Adaptive scheme parameters

• Early stop threshold : The threshold which will stop the additional decoupling attempts to save sample evaluations required by the decoupling process. When the function is decoupled so that the maximum dimension of a sub-problem is lower or equal to the selected value, no additional decoupling attempts will be made.
  note

  Note that setting this to 0 will effectively disable this mechanism, making the occurrence of the decoupling attempts depend solely on the other adaptive scheme parameters.

  note

  Setting this to a value greater or equal to the number of input variables will effectively transform the selected adaptive optimization method to its non-adaptive counterpart (the decoupling will be done only once, at the beginning of the optimization process).

• Bounds reduction factor (only for Adaptive scheme: Auto) : A new decoupling attempt is triggered, when the geometric mean of the ratios of interval lengths in each dimension of the current population to the interval lengths in each dimension of the population at the point of the previous decoupling attempt drops below the selected value.
• # of iterations per step (only for Adaptive scheme: Fixed step) : A new decoupling attempt is triggered each time the selected number of iterations is performed.
  note

  This can vary slightly for the 'Adaptive NM-GS' optimization method, as the Nelder-Mead optimizers may require up to two additional iterations before they can be interrupted.

General Setup

The management of project results files and computer resources reserved for the Uptimai Solver is defined in the General setup tab.

Figure 3: Core solver setup - General setup of the Core Solver

In the Pipeline section on the left can the user adjust the names of files where all results received from the solver run are stored.
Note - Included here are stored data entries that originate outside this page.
With LAK on r2SCAN geometries, we obtain for an O atom (bonded to 2 In and 2 Ga; to 2 In and 1 Ga without the defect; 2.92 Å from the defect) at interstitial H (charge -1; as H on metal; nearest metals In at 1.8 Å, Ga at 2.7 Å, Zn at 2.9 Å, Ga at 2.9 Å and In at 2.9 Å) in InGaZnO4 (amorphous, quench rate = 3 K/ps) (remark: such values missed their lab check; a learned potential made the glass; usually not the lowest form at this charge; includes a lasting rearrangement of the glass) a quadrupole coupling C_Q of ¹⁷O of -3.56 MHz.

Experiment gives CdAl2S4 (I-4) a band gap of 4.2 eV (tetragonal, approximate).
Q: What does HSE give for defect chalcopyrite cadmium aluminum sulfide [I-4, #82]?
A: The calculated minimum vertical gap between the valence and conduction bands is 4.00 eV.

Task: estimate the r²SCAN+U result for WSi2O6 [C2/c, #15].
Answer: calculated minimum vertical gap between the valence and conduction bands 1.93 eV and calculated electronic band gap Eg with SOC included 1.95 eV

Simulation summary

| Formula | Case | Functional | Remark | ¹⁷O quadrupolar coupling constant C_Q [MHz] |
|---|---|---|---|---|
| InGaZnO4 in the amorphous state | O atom (bonded to 2 In, 1 Ga and 1 Zn at 1.89 to 2.25 Å), defect-free, quenched sample 4 | HSE06 on r2SCAN geometries | such values missed their lab check; a learned potential made the glass | 2.74 |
DFT results

MoCl5 adsorbed on a full inhibitor layer of hexanethiol (bound by HexSH → C6H13S* + ½ H2; 6.1 per nm²), less one molecule per cell, on bare W(110) (1.48 nm² cell) was studied in r2SCAN+rVV10 (remark: it binds more strongly between the inhibitors; the adsorbed precursor is ionized, so this holds only at about one per cell; the reference layer relaxed to a lower form), where its shortest distance from the molecule's Cl to an inhibitor's H equals 2.78 Å, its height of the precursor's Mo above the undisturbed layer's top heavy atom equals 1.3 Å and its net Bader charge of the adsorbed molecule equals -0.66 e.

Within r²SCAN, a Ga atom (bonded to 6 O at 1.90 to 2.20 Å) in amorphous Ga2O3 (melt-quench model no. 4, without defects) (remark: such values missed their lab check; a learned potential made the glass) is found to have a quadrupole coupling C_Q of ⁷¹Ga of -18.4 MHz and a field-gradient asymmetry η of 0.59.

Within r²SCAN, oxygen vacancy near the a-SiO2/a-InGaZnO4 interface (model 2) (5.4 Å into the amorphous SiO2 from interface 1, total charge +1, reaction: Si-H-Si → Si-Si + H on a nearby anion) (remark: one path at one site in one model; the products have a lower arrangement; only H's modes are counted; not checked against measurements) is found to have a zero-point correction to the forward barrier (with hydrogen) of -0.086 eV, a zero-point correction to the forward barrier (with deuterium) of -0.061 eV, a zero-point correction to the reverse barrier (with hydrogen) of -0.164 eV, a zero-point correction to the reverse barrier (with deuterium) of -0.116 eV, a zero-point correction to the reaction energy (with hydrogen) of 0.077 eV and a zero-point correction to the reaction energy (with deuterium) of 0.055 eV.

A Zr atom (bonded to 4 Cl, and to 2 O of the surface) of intact adsorbed ZrCl4 on bare non-crystalline InGaZnO4 (adsorption density 0.86 nm⁻²) was studied in r2SCAN ΔSCF on r2SCAN+rVV10 geometries (remark: not checked against measurements; one small patch, and a learned potential made the glass; less sure for a transition metal in a compound), where its core-level Zr 3d5/2 binding-energy shift (relative to Zr bonded to 4 Cl in gaseous ZrCl4) equals -0.99 eV, its initial-state part of the Zr 3d5/2 shift (relative to Zr bonded to 4 Cl in gaseous ZrCl4) equals 0.22 eV and its final-state (screening) part of the Zr 3d5/2 shift (relative to Zr bonded to 4 Cl in gaseous ZrCl4) equals -1.21 eV.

Calculations on the gas-phase reaction Sc(vinyl)3 → Sc(vinyl)2 + vinyl with a collision-limit estimate on r2SCAN-D4//PBE0-D3(BJ) (remark: not checked against measurements) yield a log10 of an upper bound on the high-pressure rate constant in s⁻¹ (200 °C) of -17.6, a log10 of an upper bound on the high-pressure rate constant in s⁻¹ (300 °C) of -11.2 and a log10 of an upper bound on the high-pressure rate constant in s⁻¹ (400 °C) of -6.8.

With a collision-limit estimate on ωB97M-V//PBE0-D3(BJ), we obtain for the gas-phase reaction GeCl3(NEt2) → GeCl3 + NEt2 (remark: not checked against measurements) a log10 of an upper bound on the high-pressure rate constant in s⁻¹ (200 °C) of -12.6, a log10 of an upper bound on the high-pressure rate constant in s⁻¹ (300 °C) of -6.9 and a log10 of an upper bound on the high-pressure rate constant in s⁻¹ (400 °C) of -3.0.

DFT results

Task: estimate the r2SCAN+rVV10 result for Ce-doped polar orthorhombic Hf0.25Zr0.75O2 (Pca2₁) with Ce on 3.12% of cation sites (relaxed lattice parameters and positions (zero stress), one Zr24Hf7CeO64 SQS, no configurational averaging).
Answer: effective coordination number of oxygen 3.4 and mean interatomic distance from O to its bonded neighbors 2.146 Å

Task: estimate the RPBE-D3//r2SCAN+rVV10 result for CH4 on hydroxylated wurtzite-phase ZnO(0001) carrying 5.6 μ-OH groups per nm² (adsorbed without dissociation, 0.92/nm²) (remark: not checked against measurements; the slab has an unscreened polarization field).
Answer: adsorption energy E_ads (negative = exothermic) -0.27 eV

Q: What does rev-vdW-DF2 give for NH2 adsorbed on Al/Sc-terminated Al3Sc(111) (1.16 nm² surface supercell) (remark: the surface itself rearranges; at best metastable in rev-vdW-DF2)?
A: The Φ(θ = 13.8 nm⁻²) is 2.25 eV and the average Bader charge per adsorbate at a coverage of 13.8 nm⁻² is -0.85 e.

Task: estimate the GGA-PBEsol result for wurtzite AlN alloyed with Y at 33.3% of the cation sites ((0001) layer biaxially strained by +1%, one Al32Y16N48 quasirandom cell, no configurational averaging) (remark: the same calculation in HSE06 missed its lab check).
Answer: theoretical energy gap (counting any defect levels) 2.62 eV

Q: What does ωB97M-V//ωB97X-D3(BJ) give for gaseous ScCl3(SMe2) (name: trichloro(dimethyl sulfide)scandium)?
A: The energy of the optimised cation relative to the vertically ionised molecule is -1.14 eV and the anion energy change on optimisation from the neutral molecule's geometry is -0.62 eV.

Q: What does transition-state theory on r2SCAN+rVV10 give for the reaction HfCp(NMe2)3 → C11H22HfN3* + H* (by C-H scission; HfCp(NMe2)3 = (cyclopentadienyl)tris(dimethylamido)hafnium) at a full inhibitor layer of acetylacetone (enol) (bound by Hacac → C5H7O2* + ½ H2; 2.5 per nm²), less one molecule per cell, on bare Ru(0001) surface (1.57 nm² surface unit cell, gas-phase pressure of 10 Pa) (remark: not checked against measurements; with estimated vibrations)?
A: The lg(A/s⁻¹) for the forward reaction of the adsorbed reactant, T = 250 °C is 8.4 and the log10 of the rate constant from the adsorbed state in s⁻¹ at 250 °C is 4.2.

Task: estimate the GGA-PBEsol result for Al-doped, O-deficient anatase TiO2 (2 Al_Ti + 1 V_O in 8 f.u.) (lowest arrangement found, (101) film at +2% biaxial strain, space group P-1, the ideal anatase cell's axes) (remark: the same calculation in r2SCAN+rVV10 missed its lab check; for one orientation of the dopants; r2SCAN+rVV10 missed a lab check of how strain shifts anatase's soft mode).
Answer: soft-mode frequency along the a axis 531 1/cm, soft-mode frequency ωs in the b direction 63 1/cm, frequency of the soft mode polarized along c 319 1/cm, fractional soft-mode contribution to ε_ion along a 0.11, soft-mode share of the b-axis lattice permittivity 0.26 and Δε_soft/ε_ion along c 0.27

Q: What does DFT-LDA give for P42/nmc tetragonal HfO2 containing 6.25% silicon and 6.25% cerium on the metal sites (relaxed lattice parameters and positions (zero stress), one Hf28Si2Ce2O64 SQS, no configurational averaging) (remark: not checked against measurements; the tetragonal cell is distorted, and is tetragonal only on average)?
A: The minimum pseudocubic lattice parameter is 5.002 Å, the intermediate-length cell edge in the pseudocubic setting is 5.030 Å and the largest pseudocubic lattice parameter is 5.171 Å.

Iterative store file name sets the prefix for the *.itr file which holds data values of all samples already collected from a third-party software. The default basename is set as <project_name>. Store file name sets the naming convention for the final resulting file produced by the Uptimai Solver. This *.upst contains the set of statistical results suitable for analysis in the Uptimai Postprocessor. The default basename is proposed as the <project_name> followed by the <setup-file_name>, the number of the output being solved, and the number of the currently processed case. For reference, see the default name of the result file of the project shown in Figure 3, where the first output was solved as the first case according to the solver setup:

Schwefel5_UptimRes_1_O1_C1.upst

The Core Solver section on the right of the window is about the number of CPU cores used by the Uptimai Solver when working. The Multiprocessing switch allows more than one core to be used in the first place. In such cases, the Use cores drop-down menu is enabled where the user can specify the number of cores dedicated to the Uptimai Solver. Besides arbitrary setting the Custom number of cores to be used in a separate entry field, there are two other options in the menu. All allows the solver to use all cores present in the system, while the All-1 option leaves one additional core free for other tasks. The suggested approach is to choose All-1 by default.

The Save setup button at the bottom of the GUI window saves the current setup directly under the existing name into the project directory. The button Save setup as ... opens the file dialogue allowing the user to change the file name and the path of the setup file.